Your task is to print each record exactly as it reads.

• • • • •

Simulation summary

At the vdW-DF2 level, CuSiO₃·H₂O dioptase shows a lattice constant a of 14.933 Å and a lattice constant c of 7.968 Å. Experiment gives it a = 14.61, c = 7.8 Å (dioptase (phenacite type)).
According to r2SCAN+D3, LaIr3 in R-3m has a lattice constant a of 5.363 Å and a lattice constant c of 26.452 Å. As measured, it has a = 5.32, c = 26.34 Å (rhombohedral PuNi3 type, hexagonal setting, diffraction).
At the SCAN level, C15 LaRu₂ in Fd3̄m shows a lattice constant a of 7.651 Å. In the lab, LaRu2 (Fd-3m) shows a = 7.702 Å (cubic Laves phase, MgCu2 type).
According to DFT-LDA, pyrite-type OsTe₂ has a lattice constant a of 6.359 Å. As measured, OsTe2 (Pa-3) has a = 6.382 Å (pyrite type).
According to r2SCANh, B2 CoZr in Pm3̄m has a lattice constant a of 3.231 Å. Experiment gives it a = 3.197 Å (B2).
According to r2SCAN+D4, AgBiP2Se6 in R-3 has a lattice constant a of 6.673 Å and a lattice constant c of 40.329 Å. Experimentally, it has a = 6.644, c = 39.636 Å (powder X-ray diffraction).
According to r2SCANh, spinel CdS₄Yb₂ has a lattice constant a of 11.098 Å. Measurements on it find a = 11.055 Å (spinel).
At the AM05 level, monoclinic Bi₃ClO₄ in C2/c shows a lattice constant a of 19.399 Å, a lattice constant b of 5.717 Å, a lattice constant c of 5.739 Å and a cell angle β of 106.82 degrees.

• • • • •

**Written answer**:
Simulation summary

At the vdW-DF2 level, CuSiO₃·H₂O dioptase shows a lattice constant a of 14.933 Å and a lattice constant c of 7.968 Å. Experiment gives it a = 14.61, c = 7.8 Å (dioptase (phenacite type)).
According to r2SCAN+D3, LaIr3 in R-3m has a lattice constant a of 5.363 Å and a lattice constant c of 26.452 Å. As measured, it has a = 5.32, c = 26.34 Å (rhombohedral PuNi3 type, hexagonal setting, diffraction).
At the SCAN level, C15 LaRu₂ in Fd3̄m shows a lattice constant a of 7.651 Å. In the lab, LaRu2 (Fd-3m) shows a = 7.702 Å (cubic Laves phase, MgCu2 type).
According to DFT-LDA, pyrite-type OsTe₂ has a lattice constant a of 6.359 Å. As measured, OsTe2 (Pa-3) has a = 6.382 Å (pyrite type).
According to r2SCANh, B2 CoZr in Pm3̄m has a lattice constant a of 3.231 Å. Experiment gives it a = 3.197 Å (B2).
According to r2SCAN+D4, AgBiP2Se6 in R-3 has a lattice constant a of 6.673 Å and a lattice constant c of 40.329 Å. Experimentally, it has a = 6.644, c = 39.636 Å (powder X-ray diffraction).
According to r2SCANh, spinel CdS₄Yb₂ has a lattice constant a of 11.098 Å. Measurements on it find a = 11.055 Å (spinel).
At the AM05 level, monoclinic Bi₃ClO₄ in C2/c shows a lattice constant a of 19.399 Å, a lattice constant b of 5.717 Å, a lattice constant c of 5.739 Å and a cell angle β of 106.82 degrees.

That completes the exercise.